Monday, June 14, 2010


I love this company's mission. Similar to TerraCycle's but reclaiming the hard-to-recycle coated cardboard cartons for juice and milk. If you're looking for an stylish, eco-friendly, and affordable (ONLY $10?) wallet, buy this!

 (*copied from Milkmuny's Press Release)

The creative Portland start-up wants to spread awareness about the challenges of carton recyclability, raise funds for struggling non-profits and promote a new kind of ‘trashion’ statement all at once.

More than 510,000 tons of milk and juice cartons are generated every year in the United States, but sadly, less than .05% ever get recycled according to an EPA report of (MSW) Municipal Solid Waste). Paper cartons ARE recyclable, however, “because of the wax lining, are not universally recycled. Each locality is different, depending on their recycling process capability”, says the (NRC) National Recycling Coalition.
That’s what got the Portland based industrial designer, John Schreiber, thinking and how was created. The first two initial lines of wallets, in 22 styles (from the reclaimed cartons of recognizable brands of both dairy and juice manufacturers) are available online and at specialty retailers. Milkmuny is already designing other lines of recycled products, as well, to be released by the summer of 09.
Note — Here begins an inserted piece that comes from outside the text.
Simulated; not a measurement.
{"formula": "Rb2Mg(SO4)2·6H2O", "space_group": "P2_1/c", "property": "effective masses", "method": {"name": "r²SCAN without spin–orbit coupling or phonons, as the bare bands' conductivity masses, averaged over each edge's carriers at 300 K", "program": "The DFT code and BoltzTraP2 26.3.1", "known_error": "We have no test on bands as narrow as its holes', whose masses depend strongly on the functional, and whose real carriers often hop as small polarons, while in our tests the electrons' masses of 12 semiconductors were 8% off HSE06's."}, "notes": ["A carrier's mass is the harmonic mean over directions.", "The distance to the next band is the least at one k-point, among the states within 0.1 eV of the edge.", "A density-of-states mass gives the effective density of states at 300 K, and can lie under the conductivity mass where a band isn't parabolic.", "Values are capped at 50 mₑ. A heavier mass is only rough, and the interpolation's noise can make it far too light.", "Coordinates of k are in the reciprocal axes of the conventional cell.", "The remaining notes are on the crystal's structure and ground state.", "The gap in r²SCAN is typically 20 to 30% too narrow, by our tests."], "values": {"electron_mass_mₑ": 0.52, "electron_masses_by_direction_mₑ": {"at 3° from c": 0.51, "at 3° from the normal to the bc plane": 0.52, "along b": 0.54}, "electron_density_of_states_mass_mₑ": 0.52, "effective_density_of_conduction_states_at_300_K_per_cm3": 9.4e+18, "conduction_bottom_at": "Γ", "distance_to_the_next_conduction_band_eV": 0.84, "hole_mass_mₑ": "over 50", "hole_masses_by_direction_mₑ": {"at 22° from [101]": "over 50", "along b": "over 50", "along [10−1]": "over 50"}, "hole_density_of_states_mass_mₑ": 34, "effective_density_of_valence_states_at_300_K_per_cm3": 5e+21, "valence_top_at": "zone-boundary point k = (0.5, 0, −0.5)", "distance_to_the_next_valence_band_eV": 0.0}, "structure": {"cell": {"a": 6.225, "b": 12.394, "c": 9.177, "beta": 105.71}, "sites": [["Rb", "4e", 0.3431, 0.1512, 0.629], ["Mg", "2a", 0, 0, 0], ["H", "4e", 0.0129, 0.6868, 0.6485], ["H", "4e", 0.0755, 0.5975, 0.7729], ["H", "4e", 0.087, 0.1272, 0.2426], ["H", "4e", 0.3191, 0.0933, 0.2155], ["H", "4e", 0.3269, 0.6427, 0.5257], ["H", "4e", 0.3417, 0.5602, 0.4011], ["S", "4e", 0.2726, 0.6384, 0.0975], ["O", "4e", 0.0169, 0.1113, 0.8307], ["O", "4e", 0.0601, 0.6765, 0.1249], ["O", "4e", 0.1625, 0.1105, 0.1647], ["O", "4e", 0.2268, 0.5748, 0.9564], ["O", "4e", 0.2955, 0.5673, 0.4945], ["O", "4e", 0.3945, 0.5688, 0.2253], ["O", "4e", 0.4162, 0.7324, 0.0887]], "relaxed_in": "r²SCAN", "starting_structure": "a calculated one from the Materials Project"}, "ground_state": {"method": "r²SCAN", "program": "dft", "energy_above_hull_meV_per_atom": 0, "magnetic_order": "none"}, "notes_on_the_results": {"notes": ["The valence band comes within 0.02 eV of its top at Γ too.", "Holes, whose edge lies at the zone-boundary point k = (0.5, 0, −0.5): 160 mₑ at 22° from [101], 170 along b and 210 along [10−1], with a harmonic mean of 170. Their band comes within 0.02 eV of that edge at Γ, where the gap counts as direct. Their density-of-states mass, with all bands and valleys, is 33.9 mₑ. Two bands meet at the edge, to within 5 meV.", "The interpolation failed our checks on a uniform k-mesh of 90 points, so these masses are from one of 210, with any finer points near the band edges."]}, "run_times": {"this_property": ["r²SCAN single point with band energies, 13 runs (62 atoms, 12 k-points): from 8 s (bands at 1 k-point) to 88 s (bands at 453 k-points) on 16 vCPUs, summing to 10 min.", "BoltzTraP2, band interpolation and Boltzmann transport (62 atoms, 14 bands, 330 irreducible k-points): 13 s on 4 vCPUs (Intel Xeon).", "BoltzTraP2, band interpolation and Boltzmann transport (62 atoms, 14 bands, 823 irreducible k-points): 35 s on 32 vCPUs (AMD EPYC).", "Together these used 3.0 vCPU-hours."]}}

“There is considerably talk these days about ‘green’ design but the vast majority of design, both graphic and industrial, is still about promoting consumption”, says John, who is also Milkmuny’s founder and creative principle. “It’s ironic that we continue to dispose of existing products and materials like computers or radios in order to purchase ‘greener’ ones. I wanted to challenge traditional design thinking and create a mass produced product that didn’t expend more energy to create or require more resources to produce but was also aesthetically pleasing and uncompromisingly functional. It’s a amazing idea to think that on one hand; here is this ubiquitous but seemingly inconsequential carton so routinely discarded and yet on the other, something that with a little creativity, has the potential to raise money for schools, be an example of innovation in design and reusability – and even create jobs.